Microsoft’s problems with Windows may be an indicator that operating systems are getting beyond the capacity of any single organisation to handle them. Whatever other charges might be levelled against Microsoft, technical incompetence isn’t one. If the folks at Redmond can’t do it, maybe it just can’t be done.

Therein may lie the real significance of Open Source. In a perceptive book published in 2004, the social scientist, Steve Weber argued that it’s not Linux per se but the collaborative process by which the software was created that is the real innovation. In those terms, Linux is probably the first truly networked enterprise in history.

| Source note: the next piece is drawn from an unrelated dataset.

Within SOGGA11, Ga₃InNi₂Fe₈ in Pm (remark: doubtful: it includes the strain energy of another functional's geometry) is found to have a mixing energy relative to Fe₄NiGa₂ and Fe₄NiIn₂ in the R3̄m structure of 13.39 meV per atom.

Weber likened Open Source production to an earlier process which had a revolutionary impact – Toyota’s production system – which in time transformed the way cars are made everywhere. The Toyota ‘system’, in that sense, was not a car, and it was not uniquely Japanese. Similarly, Open Source is not a piece of software, and it is not unique to a group of hackers. It’s a way of building complex things. Microsoft’s struggles with Vista suggest it may be the only way to do operating systems in future…

Can this be true?

The Guardian published a nice obit of Earl Woods, Tiger’s dad. It contains the following stories:

His faith [in Tiger’s potential] took hold when Tiger was aged one. Earl was practising golf in the garage as the tot watched from a high chair. Then he descended, took the club and hit the ball into the net his father had strung up. “I was flabbergasted,” Earl recalled. “It was the most frightening thing I had ever seen.”

At 18 months, he took Tiger to a golf course for the first time and let him play a hole. The toddler shot an 11 on the 410-yard par four, with eight shots to the green and three putts. When he was 11 he first beat his father, who never won against him afterwards…

Now I agree that Tiger is a truly wonderful golfer. I can also imagine that he must have been a child prodigy. But playing a par four in 11 shots at 18 months? Surely this is urban myth territory.

Quotes of a lifetime

By far the best obit of John Kenneth Galbraith, IMHO, was the Economist‘s.

Bons mots … seemed to come naturally to him. “Economists are economical, among other things, of ideas; most make those of their graduate days last a lifetime.” “Wealth is not without its advantages, and the case to the contrary, although it has often been made, has never proved widely persuasive.” As Kennedy’s ambassador to India, Mr Galbraith preferred to write to the president direct: sending letters through the State Department, he told Kennedy, was “like fornicating through a mattress”….

The piece also reminds one that Galbraith’s effortless style was the product of a good deal of work.

Mr Galbraith strove to perfect his prose, reworking each passage at least five times. “It was usually on about the fourth day that I put in that note of spontaneity for which I am known,” he once admitted.

As Sam Johnson said, “nothing that is read with pleasure was written without pain”.